These debates centre on the extent to which the expression of personal faith should be accepted in the public sphere by society at large. The freedom of religion, enshrined in international human rights agreements, has specifically been said to include the external expression of religious belief, in other words you are not just free to choose a belief in private but should not be discriminated against because you do it in public.
Religious believers have different ideas about what is central and fundamental to their faith. There is no expressed requirement in Christianity to wear a cross or crucifix, though witnessing your faith is part of the idea of discipleship. Many millions of Muslim women do not choose to cover their face in public or in the presence of men, but some do. This is not a case of absolute moral laws but rather a tension between the individual conscience of the believer, and the norms of society.

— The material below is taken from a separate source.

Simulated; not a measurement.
{"formula": "C16H10F2O3", "space_group": "P-1", "property": "orbital make-up of the electronic states", "method": {"name": "r²SCAN+rVV10, with Löwdin's projections of the states", "program": "our DFT code", "known_error": "In our tests on 61 crystals, our DFT code and VASP agreed within 0.05 eV on a centre and 1 point on a share nine times in ten, but another choice of orbitals often changes a share by 10 to 60% of itself, and typically moves a centre by 0.1 eV, or by 0.3 for an early metal's d and 0.7 for a metal's p."}, "notes": ["Our DFT code projects the states on free atoms' orbitals, made orthogonal by Löwdin's method, and our own script averages over energy, so counts and shares are approximate.", "A shell's centre is the mean energy of the middle 80% of its filled states, over all its element's atoms, and its marks are the means around their 10% and 90% points. Its count includes its share of the bonds, so a formally empty shell has one too.", "What a shell has below the lowest energy that is counted, as in the 2s bands of N, O and F, is left out, so its count can be short.", "Energies are from the valence-band top, and states are counted down to −12 eV. A shell may have gaps between its marks, so its centre is a mean and needn't be a level. Weight in a distant band can pull a mark far out, and the centre too.", "The shares of the highest filled and the lowest empty state are means over any states that are degenerate with them. Those within 0.3 eV can differ, since a flatter band nearby can outweigh that state.", "The rest of the states lies in shells that aren't named, such as most elements' outer s, or in no orbital, as between the atoms.", "The remaining notes are on the crystal's structure and ground state.", "In a crystal of molecules, the gap in r²SCAN+rVV10 was typically 35 to 45% narrower than by G₀W₀ in our tests."], "structure": {"cell": {"a": 6.867, "b": 8.427, "c": 10.227, "alpha": 92.78, "beta": 103.32, "gamma": 93.83}, "sites": [["C", "2i", 0.0013, 0.3075, 0.0694], ["C", "2i", 0.0186, 0.785, 0.8234], ["C", "2i", 0.0903, 0.2692, 0.3127], ["C", "2i", 0.1076, 0.7385, 0.0601], ["C", "2i", 0.1456, 0.9254, 0.8487], ["C", "2i", 0.1662, 0.1783, 0.4158], ["C", "2i", 0.2168, 0.5017, 0.454], ["C", "2i", 0.234, 0.6674, 0.4593], ["C", "2i", 0.2359, 0.8773, 0.085], ["C", "2i", 0.2521, 0.9706, 0.9791], ["C", "2i", 0.2754, 0.2391, 0.5484], ["C", "2i", 0.2967, 0.4141, 0.5646], ["C", "2i", 0.3364, 0.7513, 0.5771], ["C", "2i", 0.3653, 0.3739, 0.8765], ["C", "2i", 0.4024, 0.5016, 0.6846], ["C", "2i", 0.419, 0.6667, 0.6866], ["H", "2i", 0.1049, 0.4133, 0.0886], ["H", "2i", 0.0932, 0.6657, 0.1423], ["H", "2i", 0.166, 0.9963, 0.7666], ["H", "2i", 0.1692, 0.7284, 0.3708], ["H", "2i", 0.2605, 0.2777, 0.8206], ["H", "2i", 0.2844, 0.4713, 0.9072], ["H", "2i", 0.3243, 0.9112, 0.186], ["H", "2i", 0.3511, 0.0786, 0.998], ["H", "2i", 0.3523, 0.8808, 0.5856], ["H", "2i", 0.4609, 0.3293, 0.9648], ["O", "2i", 0.1166, 0.4298, 0.3326], ["O", "2i", 0.3437, 0.1484, 0.6359], ["O", "2i", 0.4971, 0.4324, 0.7959], ["F", "2i", 0.1461, 0.0189, 0.3949], ["F", "2i", 0.4771, 0.2519, 0.1995]], "relaxed_in": "r²SCAN+rVV10", "starting_structure": "a measured one from the Crystallography Open Database"}, "values": {"filled_shells": {"C 2p": {"electrons_per_atom": 2.6, "centre_eV": -5.13, "lower_mark_eV": -9.6, "upper_mark_eV": -1.0}, "H 1s": {"electrons_per_atom": 0.7, "centre_eV": -5.6, "lower_mark_eV": -9.6, "upper_mark_eV": -2.8}, "O 2p": {"electrons_per_atom": 4.2, "centre_eV": -4.22, "lower_mark_eV": -8.1, "upper_mark_eV": -0.7}, "F 2p": {"electrons_per_atom": 5.2, "centre_eV": -6.18, "lower_mark_eV": -9.2, "upper_mark_eV": -3.5}}, "shares_within_0.3_eV_of_the_valence_band_top_percent": {"C 2p": 69, "O 2p": 21, "F 2p": 7, "the rest": 2}, "shares_within_0.3_eV_of_the_conduction_band_bottom_percent": {"C 2p": 76, "O 2p": 20, "the rest": 4}, "shares_of_the_highest_filled_state_percent": {"C 2p": 71, "O 2p": 20, "F 2p": 7, "the rest": 2}, "shares_of_the_lowest_empty_state_percent": {"C 2p": 75, "O 2p": 21, "the rest": 4}}, "ground_state": {"method": "r²SCAN+rVV10", "program": "our DFT code", "energy_above_hull_meV_per_atom": 305, "magnetic_order": "none"}, "notes_on_the_results": {"notes": ["The remaining notes are on the crystal's structure and ground state.", "Its volume ends 5% smaller than in the measured structure from which it began. The calculation leaves out thermal and zero-point expansion."]}, "run_times": {"this_property": ["Our DFT code, r²SCAN+rVV10 single point with density of states (62 atoms, 36 k-points, 378-point k-mesh for the density of states): 4.2 min on 16 vCPUs (Intel Xeon)."]}}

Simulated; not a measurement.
{"fragment": "dmpd", "formula": "C7H11", "abbreviations": {"dmpd": "2,4-dimethylpentadienyl, C7H11"}, "face": "Ru(10-15)", "about": "Part of a network of reactions for the thermal atomic layer deposition of Ru on itself. The slab was cut from the crystal at rev-vdW-DF2's lattice (a = 2.711, c = 4.276 Å), and is 7.2 Å thick, with its lowest 50% of atoms held. It has narrow (0001) terraces, between steps of both close-packed sorts. In rev-vdW-DF2's tests of this slab with Cl, CO and an adatom, a finer k-mesh than the energies' moved an energy of adsorption by up to 0.01 eV (0.6%), a wider cell (where the site was the same) by 0.01 eV (0.6%), and more held layers by 0.13 eV (7.0%), where the percentages are of those energies' mean size.", "method": "Plane-wave PAW DFT. rev-vdW-DF2 made the structures and vibrations, from starts that learned potentials proposed, and r²SCAN+rVV10, optB88-vdW and RPBE are single points on those structures. optB88-vdW is close kin to rev-vdW-DF2, so their agreement shows little, and RPBE has no dispersion, so it binds large fragments too weakly. A star marks what is adsorbed. Each fragment is alone in its cell on a clean face, where a film that grows is crowded and rough. Energies are electronic, with no zero-point energy unless they say so. The slab is Ru80, with its lowest 40 atoms held, in a cell of 1.35 nm² by 25 Å, with a dipole correction. Its k-mesh is 2×2 shifted for structures and 3×3 for energies, which are extrapolated from a Gaussian smearing of 0.2 eV. Each energy had a search for lower electronic states. rev-vdW-DF2's also tested for a magnet, and the other methods have spin only where it found one. Free molecules and solids were relaxed in rev-vdW-DF2 too, in cells and meshes of their own, and each method has one cutoff for them and the slab. Atoms count as bonded within 1.22 times the sum of their covalent radii plus 0.1 Å, and hollows of different stacking aren't told apart.", "search": "The learned potential PET-MAD relaxed 112 starts, which were made by docking it at random sites. It then tried 96 changes to the lowest. Another learned potential relaxed 144 more starts. DFT relaxed 5 of the proposed structures.", "known_errors": ["Against 9 binding energies of H, O and small molecules on Ru, Rh and Ir, derived from measurements, the mean absolute error was 0.33 eV (29% of the mean size) in rev-vdW-DF2, 0.49 (43%) in r²SCAN+rVV10, 0.33 (29%) in optB88-vdW and 0.29 (25%) in RPBE. In rev-vdW-DF2, all of them were too strong. RPBE's error is mostly that of NH₃ and two alkanes, which it binds too weakly or not at all. In rev-vdW-DF2, 7 differences between them of over 0.2 eV (0.61 on average) were 25% off, and 100% had the right sign. So rev-vdW-DF2 missed our pass mark (0.2 eV and 25%, with differences under 50% off and 85% right in sign). Trends between faces are barely tested. No measured case had a halogen, a precursor or a large ligand, or was on Mo or a compound.", "A random 75 early fragments were searched again, about three times as hard and from another seed. In rev-vdW-DF2 that found a state over 0.1 eV lower (3% of a mean formation energy) in 6 of them, by at most 0.8 eV. The larger ones among them had had about 50 to 65 starts on PET-MAD, where later ones have 112."], "first_starts_that_became_something_else_on_PET-MAD": {"CH3C(CH2)CC(CH2)CH3* + H*": 1}, "formation_energy_eV": {"reaction": "7 CH4(g) → dmpd* + 8.5 H2(g)", "rev-vdW-DF2": 3.17, "r²SCAN+rVV10": 3.53, "optB88-vdW": 3.22, "RPBE": 5.78, "range": "2.61 eV, 66% of their mean size (0.36 eV without RPBE)", "signs": "agree"}, "in_rev-vdW-DF2": {"bonded": "C to 1 Ru (×3); C to 2 Ru (×2)", "bonds_to_the_slab_Å": {"C1–Ru(s)": [2.21], "C4–Ru(s)": [2.15], "C9–Ru(s)": [2.46, 2.46], "C11–Ru(s)": [2.15], "C12–Ru(s)": [2.21, 2.53]}, "own_bonds_Å": {"C1–C4": 1.45, "C4–C5": 1.51, "C4–C9": 1.46, "C9–C11": 1.46, "C11–C12": 1.45, "C11–C15": 1.51}, "bader_charge_e": -0.46, "bader_charges_e": {"C1": -0.21, "C4": -0.08, "C5": 0.03, "C9": -0.13, "C11": -0.08, "C12": -0.21, "C15": 0.03}, "work_function_eV": {"clean": 4.87, "with_it": 4.29}, "d_band_centre_of_the_bonded_atoms_when_clean_eV": -1.32, "largest_move_of_a_slab_atom_Å": 0.07, "wavenumbers_cm-1": "72 75 95 159 175 181 191 276 304 307 337 351 391 451 505 536 573 682 687 743 826 837 902 909 958 964 984 993 1005 1034 1179 1247 1292 1312 1346 1355 1379 1383 1387 1408 1422 1430 1450 2813 2815 2913 2920 2985 2995 3010 3019 3022 3049 3050", "poses_and_their_eV_above_it_on_the_structures_mesh": [["C to 1 Ru (×3); C to 2 Ru (×2)", 0.0], ["C to 2 Ru; C to 1 Ru (×4)", 0.08], ["C to 1 Ru (×3); C to 2 Ru (×2)", 0.19], ["C to 1 Ru (×5)", 0.28]], "structure_Å": "C1 0.00 0.00 1.84; H2 1.02 0.22 2.19; H3 -0.33 -1.03 2.10; C4 -1.03 1.02 1.95; C5 -2.44 0.60 2.25; H6 -2.56 -0.48 2.07; H7 -2.67 0.80 3.31; H8 -3.19 1.11 1.64; C9 -0.56 2.40 1.95; H10 0.50 2.51 2.19; C11 -1.31 3.65 1.95; C12 -0.52 4.86 1.84; H13 -1.06 5.80 2.09; H14 0.51 4.87 2.18; C15 -2.78 3.76 2.26; H16 -3.13 4.79 2.06; H17 -3.41 3.09 1.66; H18 -2.96 3.54 3.33; Ru(s) -0.34 1.04 -0.08; Ru(s) -0.64 3.77 -0.08; Ru(s) -0.89 6.45 -0.10"}, "run_times": ["a search for a fragment's poses with the learned potential PET-MAD (98 atoms): 1,185 s on 16 vCPUs (Intel Xeon).", "relaxations with a learned potential, and not DFT (98 atoms): 23 s on one shared H100.", "rev-vdW-DF2 relaxation of a slab, 6 runs (80 to 98 atoms): 45 to 577 s each on 16 vCPUs (AMD EPYC, Intel Xeon).", "rev-vdW-DF2 single point on a slab, with a search for lower electronic states, 4 runs (80 to 98 atoms): 31 to 1,347 s each on 16 vCPUs (AMD EPYC, Intel Xeon).", "r²SCAN+rVV10 single point on a slab, with a search for lower electronic states, 2 runs (80 to 98 atoms): 170 to 897 s each on 16 vCPUs (AMD EPYC, Intel Xeon).", "optB88-vdW single point on a slab, with a search for lower electronic states, 2 runs (80 to 98 atoms): 45 to 75 s each on 16 vCPUs (AMD EPYC).", "RPBE single point on a slab, with a search for lower electronic states, 2 runs (80 to 98 atoms): 39 to 152 s each on 16 vCPUs (AMD EPYC, Intel Xeon).", "rev-vdW-DF2 force constants of an adsorbate by finite differences in the DFT code, 3 runs (98 atoms): 1,598 to 2,498 s each on 16 vCPUs (Intel Xeon)."]}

Tensions between conscience and community expectations in religion have a long history. Men and women have refused to be involved in war efforts, sometimes a great personal sacrifice, because of religious convictions about pacifism. People have given their lives rather than break what they considered to be the dictates of their faith. It was precisely this which meant that some Christians, living in Roman times, faced punishment and execution when they refused to swear oaths to the Roman Gods. The practice of swearing oaths to those Gods was used by Rome to ensure cohesion and unity across the Empire. They did not prohibit people from worshipping their own Gods, so long as Roman Gods were also acknowledged. The peace of the Empire rested on this point of consensus and one could not have people failing to offer the Roman Gods their dues as that would endanger the prosperity of the Empire as it might bring about the wrath of the Gods. Allegiance to the Roman Gods was the common ethic underpinning the Empire. Today the UK has a more secular flavour but still has an idea of some common norms and today, these are in tension with religious identity and conscience.
The questions which we must face now are the extent to which the common consensus of behaviour exerts itself over individual religious conscience, and the extent to which individuals are allowed to express their religion publicly in the manner of their own choosing. We might hope that the way these disagreements are resolved are somewhat different from the roman punishments of Christians.